The power of reflection and stories

We started off with an acknowledgement of country and context. These have become really important rituals for my workshops because they help us understand the importance of the place we are meeting and when we are meeting.

In Johannesburg, we learnt of the Khoisan people who were among many indigenous groups dispossessed by colonial rule in the 19th and early 20th centuries. Promoting awareness of and respect for Indigenous culture and knowledge (particularly when it comes to agriculture) is an important part of ending the history of silence and exclusion that has resulted in disadvantage and dispossession of many first nations people today.

During our acknowledgement of context, we spoke of the time in history within which we were meeting. Youth unemployment is at an all time high and human beings are having an unprecedented impact on the planet. Now more than ever do we need to amplify the voices of our young people with great ideas.

From this reflective exercise we jumped straight into a creative activity called the River of Life. I asked each of our entrepreneurs to reflect on a moment that changed their lives and where they were at now in their lives. Their willingness to be so open to sharing powerful and moving stories of transformation and hope really helped to create a safe space right from the beginning. We talked about their expectations of themselves, of each other and of YPARD and GFAR during the next 12 months. It was a great start to being brave, bold and open.
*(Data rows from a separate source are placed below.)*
Q: What does ML-r2SCAN give for Zn$_2$InRh$_5$Y$_2$ (F$\bar{4}$3m)?
A: The mean imaginary part of the interband dielectric function from 800 to 2500 nm is 38.1.

Q: What does ML-r2SCAN give for AlRh$_2$ (I4/mcm)?
A: The mean imaginary part of the interband dielectric function from 800 to 2500 nm is 47.8.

Task: estimate the ML-HSE06 + SOC result for a SiGe (Ge fraction 0.59375)/Si0.25Ge0.65625Sn0.09375 heterostructure, coherently strained to (001)-oriented Si0.375Ge0.625 (remark: this method failed a lab check).
Answer: hole barrier from the first layer into the second -0.38 eV

Task: estimate the ML-HSE06 + SOC result for a CdZnO (Cd fraction 0.25)/AlGaN (Al fraction 0.9375) heterostructure, coherently strained to (0001)-oriented GaN (remark: this method failed a lab check).
Answer: hole barrier from the first layer into the second 0.73 eV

Predictions of a model fitted to DFT for real and hypothetical materials (not calculations).

At the ML-r2SCAN+rVV10 with HSE06 band edges level, Cmcm ZrSi2(010) on Fm-3m CaS(100) (remark: this method failed a lab check) shows a Schottky barrier to the conduction band of 0.5 eV. At the ML-r2SCAN+rVV10 with HSE06 band edges level, the MnSb(10-10)/NdAlO<sub>3</sub>(10-11) interface (remark: this method failed a lab check; 4f levels left out) shows a Schottky barrier to the conduction band of 1.7 eV. According to ML-r2SCAN+rVV10 with HSE06 band edges, the HfSiS(001)/HfGeTe<sub>4</sub>(010) interface (remark: this method failed a lab check) has a Schottky barrier to the conduction band of 0.5 eV. According to ML-r2SCAN+rVV10 with HSE06 band edges, Fm-3m Au(111) on R-3c IrF3(0001) (remark: this method failed a lab check) has a Schottky barrier to the conduction band of 2.3 eV. At the ML-r2SCAN+rVV10 with HSE06 band edges level, the Ta(110)/CuAlS<sub>2</sub>(101) interface (remark: this method failed a lab check) shows a Schottky barrier to the conduction band of 1.4 eV. At the ML-r2SCAN+rVV10 with HSE06 band edges level, the Ta<sub>2</sub>N(10-10)/hexagonal MoTe<sub>2</sub>(0001) interface (remark: this method failed a lab check) shows a Schottky barrier to the conduction band of 0.3 eV. At the ML-r2SCAN+rVV10 with HSE06 band edges level, I41md NbP(001) on P-1 HfZrO4(001) [baddeleyite (001)] (remark: this method failed a lab check) shows a Schottky barrier to the conduction band of 1.2 eV. According to ML-r2SCAN+rVV10 with HSE06 band edges, the MoSi<sub>2</sub>(001)/TiO<sub>2</sub>(100) [P4<sub>2</sub>/mnm] interface (remark: this method failed a lab check) has a Schottky barrier to the conduction band of 0.5 eV. At the ML-r2SCAN+rVV10 with HSE06 band edges level, the Yb(110)/ScNbO<sub>4</sub>(010) interface (remark: this method failed a lab check) shows a Schottky barrier to the conduction band of 0.6 eV. At the ML-r2SCAN+rVV10 with HSE06 band edges level, the Hf<sub>5</sub>Te<sub>4</sub>(110)/CdSnAs<sub>2</sub>(100) interface (remark: this method failed a lab check) shows a Schottky barrier to the conduction band of -0.2 eV. According to ML-r2SCAN+rVV10 with HSE06 band edges, the Hf(10-10)/PrBr<sub>3</sub>(10-10) interface (remark: this method failed a lab check; 4f levels left out) has a Schottky barrier to the conduction band of 0.7 eV. According to ML-r2SCAN+rVV10 with HSE06 band edges, the ZrRu(100)/tetragonal BaTiO<sub>3</sub>(110) interface (remark: this method failed a lab check) has a Schottky barrier to the conduction band of 0.0 eV.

Estimates, from a fitted model

Columns: ML-estimated Debye temperature [kelvin]; ML-estimated volume per atom [Å³]
EuCr$_2$P$_2$: 324 17.17
MgCa2In: 258 30.1
LaTaGeO6 [P312]: 420 13.19
Cu$_{0.3}$Nb$_{0.37}$Ta$_{0.63}$S$_2$: 298 17.85
Ba$_{0.42}$Ni$_4$Sb$_{9.1}$Sn$_{2.9}$: 255 23.1
Zr$_2$Tl$_2$Sn$_2$Pd$_5$: 224 18.43
MgPd$_3$Sn$_2$: 238 17.23
TaSe$_{1.8}$Te$_{0.2}$ [R3m, rhombohedral]: 193 22.3
FeGa$_{2.87}$Al$_{0.13}$ [P4$_2$/mnm, tetragonal]: 409 16.01
Fe$_2$Sb: 257 15.37
Fe0.22Ni0.78: 453 11.12
CeK$_4$As$_2$: 176 35.8
TiAlGaCoNi: 426 13.39
MgFe$_{21}$Co$_3$C$_{10}$: 490 9.91
TaBe12 [I4/mmm]: 846 8.69
Cu$_{2.84}$Ag$_{0.16}$InSe$_4$: 213 22.5
Ga$_5$Sn: 220 20.2
Cr$_3$Si$_7$: 801 12.13
GeISe$_3$ [P2$_1$/c, monoclinic]: 149 30.3
MgV2Al20: 457 16.59
Y$_4$Ge$_2$S$_3$O$_7$ [I4$_1$/amd, tetragonal]: 424 15.12
MoZrWC$_3$ [Fm$\bar{3}$m, cubic]: 588 11.07
Sm$_2$Ni$_{12}$O$_7$: 372 11.41
TiNi$_2$Bi: 220 15.33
Estimates, from a fitted model

# ML-estimated average atomic volume [Å³/atom]; ML-estimated modulus of compression [GPa]; ML-estimated Debye temperature [K]; ML-estimated room-temperature thermal conductivity [W/m·K]; ML-estimated enthalpy of formation from the elements [eV per atom]
LiB5SrO9: 10.26 55 516 2.5 -2.81
V₅Ag₃H₂₄O₂₆: 9.68 35 330 1.2 -1.31
AgSe3Br: 26.4 21 144 0.46 -0.17
Sr₂TaHoO₆: 14.06 150 428 2.6 -3.50
cubic Y₄FeSb₁₂ [Im-3m]: 25.5 68 250 5.9 -0.61
InSb4Te7: 31.8 38 167 0.60 -0.17
PrMgFe5O10: 11.25 180 531 4.7 -2.20
SmCoNi: 16.39 100 233 9 -0.26
Na₂Zn₂WO₆: 13.40 67 336 2.0 -2.05
Ca₃LiRuMn₆: 19.33 60 311 4.3 -0.04
Sr₃Si₁₃Rh₄: 17.24 110 414 11 -0.55
Na2MgSi5S12: 22.3 29 301 1.5 -1.04
monoclinic NaHTiOF₄ [P2₁]: 12.54 30 369 1.8 -2.92
ScCuSF: 14.64 90 382 2.3 -2.22
Si3AsH: 19.50 32 339 9 -0.02
CoTaSi: 13.30 240 477 9 -0.67
CsLa2Br7: 34.4 19 149 0.50 -2.32
HgH₄Ti₂IN₅: 13.47 38 255 1.7 -0.47
FeIO: 21.1 35 211 4.4 -1.05
Cs₂Ge₂Se₅: 34.2 13 128 0.65 -0.83
Cs₂NaBiW₃O₁₂: 16.42 50 241 0.9 -2.16
Li₈SnO₂Cl₆: 16.46 34 344 1.3 -1.99
K₃GdB₂O₆: 14.82 60 355 1.8 -2.75
Cs₂LiTiF₆: 16.76 32 260 1.0 -3.39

At the ML model of a dielectric-dependent hybrid with spin–orbit coupling level, β-Al0.5In0.25Ga1.25O3/β-Al1.25In0.25Ga0.5O3 on β-Al0.5In0.25Ga1.25O3(001) (remark: this method failed a lab check) shows a CBO (β-Al1.25In0.25Ga0.5O3 − β-Al0.5In0.25Ga1.25O3) of 0.4 eV.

{"compound": "amorphous lanthanum niobium bismuth oxide (La0.53Nb0.36Bi0.11O1.86)", "method": "ML-r²SCAN with HSE06's shift", "remark": "a learned potential made the glass; this method failed a lab check", "estimated Tauc optical gap [eV]": 4.3}
{"compound": "amorphous Se-Te-As (30 at.% Te and 27 at.% As, balance Se)", "method": "ML-r²SCAN+D3", "remark": "a learned potential made the glass", "E_form [eV/atom]": 0.0}
{"compound": "bilayer of La2Te3", "method": "ML-r²SCAN+rVV10", "remark": "this method failed a lab check", "W_sep [J m⁻²]": 0.28}
{"compound": "amorphous Ge22Si12Te9S51Se6", "method": "an ML model of a learned potential", "ρ_mass [g/cm3]": 2.8}
{"compound": "amorphous zirconium aluminum tantalum silicon oxide (Zr0.54Al0.28Ta0.15Si0.03O1.935)", "method": "ML-r2SCAN", "remark": "a learned potential made the glass", "low-frequency dielectric constant": 18}
{"compound": "SSeW", "space_group": "No. 160", "method": "ML-r²SCAN+rVV10", "remark": "without LO-TO splitting", "maximum zone-center phonon frequency (no LO-TO splitting) [1/cm]": 418}
{"compound": "ZrNi2Ga/silicon (001) metal-semiconductor junction, with interfacial H", "method": "ML-r²SCAN with HSE06 band edges", "remark": "this method failed a lab check", "n-SBH [eV]": 0.3}
{"compound": "GeS2", "space_group": "No. 22", "method": "ML-r2SCAN", "estimated energy gap [eV]": 2.8}
{"compound": "orthorhombic SrCaSn (101) on hexagonal tungsten diselenide (0001)", "method": "ML-r²SCAN+rVV10 with HSE06 band edges", "barrier height for holes going from SrCaSn to WSe2 [eV]": 0.9}
{"compound": "Be3N4W", "space_group": "No. 54", "method": "ML-HSE06", "estimated energy gap [eV]": 3.9}
{"compound": "Pt3Sn (111) on lanthanum indate (001) (orthorhombic perovskite type)", "method": "ML-r²SCAN+rVV10 with HSE06 band edges", "n-SBH [eV]": 2.1}
{"compound": "amorphous (In0.62Ga0.24Al0.14)2O3", "method": "ML-r²SCAN+rVV10", "remark": "a learned potential made the glass", "mass density ρ_m [g/cm3]": 6.1}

One thing we sometimes forget is the power of food as a way to connect people cross cultures and share stories. And since YPARD is all about young people and food, each agripreneur was encouraged to bring an item of food from their country that was meaningful to them.  During our coffee breaks we shared each other’s food and heard some wonderful stories about barley that gives Ethiopian marathon runners energy, how Filipinos don’t let any food go to waste (even frying up fish skins…which were delicious) and got to try some wonderful sweets made from milk from Nikki’s dairy farm.

Mastering pitching

Daisy Ouya from the World Agroforestry Centre (ICRAF) then ran a session on pitching which culminated in practice pitches by each of the agripreneurs. Daisy along with her colleagues Abby Waldorf and Juliet Braslow (who is also a mentee in YPARD’s face to face mentoring program) have been great supporters of our work with youth for many years and have really helped me understand how crucial it is to master the skill of pitching.

Pitching feeds into everything we do – networking, delivering a presentation, asking for funding, convincing our boss to give us a raise, selling our car. We wanted to help the youth agripreneurs develop their pitch before GCARD3 started so they were able to really introduce themselves with a bang when networking. It was also a great way to start our time together as we got to understand their projects better.